What you are asked to do: Keep every line of the data below that has the string "highest" and present those lines.

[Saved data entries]
BEGIN

ordered H2Mg0.5Zn0.5O2 (C2/m), copper incorporated on the magnesium sublattice, on 1 of 4 sublattice sites by PBE+D3(BJ) -> total magnetization of the cell 1 Bohr magnetons, largest on-site spin moment 0.643 Bohr magnetons
plumbous iodide (P42/mnm), (001) facet, slab thickness = 9.5 Å by GGA-PBEsol -> computed bandgap 2.15 eV [experimental value: bulk PbI2 (P-3m1): band gap 2.6 eV (300 K)]
ordered Ba0.5Ca0.5TiO3 (Pmm2) by rev-vdW-DF2 -> computed width of the largest electronic gap close to EF 2.013 eV, computed HOMO-LUMO energy gap ΔEHL 2.013 eV
CrMnAs2, (010) thin film, thickness ≈ 12 Å, indices referred to the ordered cell, V substituted for the outermost Cr by GGA-PBEsol -> workfunction 3.67 eV
Ru3Pt (Imm2) by SevenNet-0 (machine-learned potential) -> formation energy per atom 0.01 eV per atom
Bi2Te2Se (R-3m) by PBE+D3(BJ) -> unit-cell parameter a 4.296 Å, lattice constant c 29.63 Å, crystallographic density Dx 7.914 g/cm³, average nearest-neighbor distance 3.056 Å, avg. interlayer spacing 9.876 Å [experimental value: a = 4.28, c = 29.86 Å (tetradymite type, hexagonal axes), density 8.08 g/cm³ (kawazulite, calculated from X-ray cell)]
TaNb2WRu2 (P4mm), bismuth incorporated on the tantalum sublattice, on 1 of 4 sublattice sites by GGA-PBEsol -> substitution energy E_sub 2.62 eV
ordered W0.5Mo0.5Te0.5S1.5, free-standing 2D crystal by GGA-PBE (remark: doubtful) -> ionization energy 4.83 eV
TaNbO5 (P21/m), (010) surface, 9.6 Å film by GGA-PBE -> ionization energy 6.22 eV
ceria (CeO2) (Fm-3m), (111) surface, 6.3 Å film by HSEsol -> computed bandgap 3.37 eV [experimental value: bulk CeO2 (Fm-3m): band gap 3.2 eV (approximate value)]
ordered Si0.5Ge0.25Sn0.25 (R3m), (11-20) facet, 10.3-Å-thick slab passivated with hydrogen by PBE+D3(BJ) -> ionization energy 4.50 eV
TaVNb2O10 (Pm) by GGA-PBE -> formation energy per atom -2.55 eV per atom
gold, (111) thin film, ≈12 Å thick, Au → Pt substitution at the outermost Au sites by GGA-PBE -> average nearest-neighbor distance 2.860 Å, distance between the outermost atomic planes 9.267 Å, separation between a replacement atom and the closest atom in the rest of the thin film 2.848 Å
scandium orthotantalate (C2/c) by r²SCAN -> V/N 11.0 Å³/atom
ordered AlP0.2As0.6Sb0.2 (Cm), neutral arsenic vacancy defect (site 3 of 3), 30-atom simulation cell by PBE+D3(BJ) (remark: doubtful) -> total magnetization of the cell 0.000 Bohr magnetons, largest on-site spin moment 0.000 Bohr magnetons
Cu4In3Sn (Pmm2) by GGA-PBE -> formation energy per atom 0.03 eV per atom
BiSbTe3 (R3m), free-standing 2D crystal, 3-layer-thick film by r2SCAN+rVV10 (remark: doubtful) -> ionization energy 4.73 eV
RhCo3Si4 (R3), Ag substituting for Rh, under +1.6% of biaxial strain in the (0001) plane ({111} on the underlying cubic axes), 1 in 4 by PET-OMAD-S (machine-learned potential) -> substitution energy E_sub 2.99 eV
PbMnI4 (R-3m), Br substituting for I (next to 3 Mn), 1 in 16 by optB86b-vdW+U -> total magnetization of the cell 20 Bohr magnetons, largest on-site spin moment 4.622 Bohr magnetons
ordered Mg0.2Zn0.8S0.8Se0.2 (Cm), neutral selenium-on-sulfur antisite defect (site 3 of 4), 30-atom simulation cell by HSE06@PBE -> computed width of the largest electronic gap close to EF 2.799 eV, computed HOMO-LUMO energy gap ΔEHL 2.799 eV
TaW2N3 (P-6m2) by GGA-PBE -> unit-cell parameter a 2.903 Å, lattice constant c 8.680 Å
M'-type yttrium orthotantalate, neutral yttrium vacancy defect, 24-atom simulation cell by r²SCAN -> total magnetization of the cell 3 Bohr magnetons, largest on-site spin moment 0.515 Bohr magnetons
fluorite-type titanium(II) hydride, (111) facet, slab thickness = 17.9 Å by GGA-PBEsol -> workfunction 4.24 eV
ordered In0.5Ga0.5As (P3m1), (11-20) facet, slab thickness = 4.2 Å by PBE+D3(BJ) (remark: doubtful: it includes the strain energy of another functional's geometry) -> E_surf 0.53 J/m²
Si3Ge2C3 (Fmm2) by GGA-PBEsol -> V/N 13.2 Å³/atom
TiVO4 (Cmmm), (100) facet, slab thickness = 9.7 Å by GGA-PBE -> workfunction 5.80 eV
WSeTe (P-3m1), sheet, 2 layers by HSE06@PBE -> electron affinity χ 3.78 eV
PtNiGeSi (Pmn21), (100) surface, 7.0 Å film by GGA-PBEsol -> workfunction 4.84 eV
TaNb2CN2 (P3m1), chlorine incorporated on the carbon sublattice, on 1 of 4 sublattice sites by GGA-PBE -> unit-cell parameter a 3.006 Å, lattice constant c 8.784 Å, average distance from the dopant site to its 6 nearest neighbors 2.377 Å, change in average atomic volume 2.953 %
PbSnSe2 (R-3m), In substituting for Pb, 1 in 7 by HSE03 (remark: doubtful) -> total magnetization of the cell 0.008 Bohr magnetons, largest on-site spin moment 0.000 Bohr magnetons
lanthanum copper oxysulfide (P-6m2), (11-20) facet, slab thickness = 6.0 Å by PBE+U+D3 -> E_surf 0.64 J/m²
C40 TaSi2 (P6422) by SevenNet-l3i5 (machine-learned potential) -> formation energy per atom -0.47 eV per atom [experimental value: formation enthalpy -119.3 kJ/mol (298 K)]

Simulation summary

A neutral W-site vacancy (V(W)) in W2TaSi6 (C2/m) (27-atom host supercell) was studied in r2SCAN meta-GGA, where its average DOS within approximately ±0.4 eV of the Fermi level equals 0.244 states/eV per atom.

MgHgSe2 (R3m) was studied in r2SCAN meta-GGA, where its formation enthalpy equals -0.84 eV/atom.

Within vdW-DF-cx, CaZnCu4 (Cmmm) (remark: doubtful) is found to have a ΔE_mix vs. P6/mmm CaZn5 and P6/mmm CaCu5 of -20.33 meV atom⁻¹.

Within DFT (PBEsol), the (110) facet of B2 AlRu (Pm-3m) (4.2 Å thick film) is found to have an E_surf of 2.68 J m-2.

The (110) surface of zinc-blende GaN (F-43m) (9.7 Å film) was studied in HSE06 hybrid DFT, where its electron affinity equals 3.90 eV. As measured, GaN (P63mc) has an electron affinity of 4.1 eV.

ZnHgCdTe3 (Imm2) was studied in DFT-LDA (remark: doubtful: it includes the strain energy of another functional's geometry), where its formation enthalpy equals -0.29 eV/atom.

Substitutional P on the S site (P(S)) (next to 1 Mo and 2 W) in ReMo2WS8 (Pmm2) (doped with 12.5% phosphorus) was studied in LDA (VWN), where its average DOS within approximately ±0.4 eV of the Fermi level equals 0.394 states/eV per atom.

Within DFT (PBEsol), a neutral S-site vacancy (V(S)) (next to 1 Mg and 3 Zn) in Zn2Mg2S3Se (P3m1) (32-atom host supercell) is found to have an average outward displacement of the defect's nearest neighbors of -0.195 Å and a greatest distance moved by any host atom of 0.945 Å.

Mo substituting for Nb in Nb2CP (P63/mmc) (1 in 16) was studied in DFT (PBEsol), where its average DOS within approximately ±0.4 eV of the Fermi level equals 0.359 states/eV per atom.

Within r2SCAN meta-GGA, the (001) facet of PdSeS (P21/c) (5.6 Å thick film) is found to have a computed band gap Eg of 0.00 eV. As measured, bulk PdSeS (PdS2 type) has a band gap of 0.65 eV.

Substitutional Se on the Te site (Se(Te)) in ordered Cd0.75Hg0.25Te (P-43m) (1 of 16 replaced) was studied in PBE+D3(BJ) (remark: doubtful: it includes the strain energy of another functional's geometry), where its energy of substitution equals -0.29 eV.

Within r2SCAN meta-GGA, substitutional Zr on the Nb site (Zr(Nb)) in NbTaCN (P3m1) (doped with 25% zirconium) is found to have an average DOS within approximately ±0.4 eV of the Fermi level of 0.388 states/eV per atom.

Within MACE-MPA-0 (machine-learned potential), the (001) surface of TaW2 (Fmmm) (20.4 Å film) is found to have an E_surf of 3.38 J m-2.

The (100) facet of Ti2CaSrO6 (I-42m) (8.1 Å thick film) was studied in DFT (PBEsol), where its electron affinity equals 3.75 eV.

Within r2SCAN meta-GGA, substitutional Cd on the Al site (Cd(Al)) (site 2 of 5) in Al5GaN5P (P3m1) (1 of 15 replaced) (remark: doubtful: it includes the strain energy of another functional's geometry) is found to have an energy of substitution of 3.02 eV.

Within DFT (PBE), the (0001) facet of 2H-Si (9.5 Å film with H-terminated surfaces) is found to have an ionization energy of 4.64 eV.

NbMoAl10 (R-3) was studied in DFT (PBEsol), where its average DOS within approximately ±0.4 eV of the Fermi level equals 0.233 states/eV per atom.

A neutral In-site vacancy (V(In)) (site 2 of 2) in ordered In0.5Ga0.5N (P3m1) (32-atom host supercell) was studied in HSE06 hybrid DFT, where its computed widest DOS gap near the Fermi level EF equals 0.749 eV, its computed ε(lowest unoccupied) − ε(highest occupied) equals 0.749 eV, its net spin magnetic moment per cell equals 3 Bohr magnetons and its largest atomic spin magnetic moment equals 0.558 Bohr magnetons. As measured, In0.5Ga0.5N (alloy, wurtzite, P63mc) has a band gap of 1.75 eV (film, 295 K, optical absorption).

Within DFT (PBE), the (100) facet of SiWO4 (Cmmm) (12.7 Å thick film) is found to have an average DOS within approximately ±0.2 eV of the Fermi level of 0.124 states/eV per atom.

P substituting for S (next to 4 Zn) in HgZn3S4 (P-4m2) (under +1.2% of biaxial strain in the (001) plane (on the ordered crystal's own axes), 1 in 16) was studied in PBE+D3(BJ), where its computed widest DOS gap near the Fermi level EF equals 1.109 eV and its computed ε(lowest unoccupied) − ε(highest occupied) equals 0.000 eV.

Within MACE-MPA-0 (machine-learned potential), Si9C (Imm2) is found to have a formation enthalpy of 0.14 eV/atom.

The (10-10) facet of wurtzite InN (12.3 Å thick film) was studied in r2SCAN meta-GGA, where its ionization energy equals 5.21 eV.

Within DFT-LDA, the (10-10) facet of ordered Sn0.5Ge0.5 (P63mc) (7.4 Å film with H-terminated surfaces) is found to have an ionization energy of 4.61 eV.

A sheet of MoSSe (P-3m1) (3 layers) was studied in rVV10 (remark: doubtful), where its ionization energy equals 4.70 eV.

END

Result for this task:
A neutral In-site vacancy (V(In)) (site 2 of 2) in ordered In0.5Ga0.5N (P3m1) (32-atom host supercell) was studied in HSE06 hybrid DFT, where its computed widest DOS gap near the Fermi level EF equals 0.749 eV, its computed ε(lowest unoccupied) − ε(highest occupied) equals 0.749 eV, its net spin magnetic moment per cell equals 3 Bohr magnetons and its largest atomic spin magnetic moment equals 0.558 Bohr magnetons. As measured, In0.5Ga0.5N (alloy, wurtzite, P63mc) has a band gap of 1.75 eV (film, 295 K, optical absorption).
P substituting for S (next to 4 Zn) in HgZn3S4 (P-4m2) (under +1.2% of biaxial strain in the (001) plane (on the ordered crystal's own axes), 1 in 16) was studied in PBE+D3(BJ), where its computed widest DOS gap near the Fermi level EF equals 1.109 eV and its computed ε(lowest unoccupied) − ε(highest occupied) equals 0.000 eV.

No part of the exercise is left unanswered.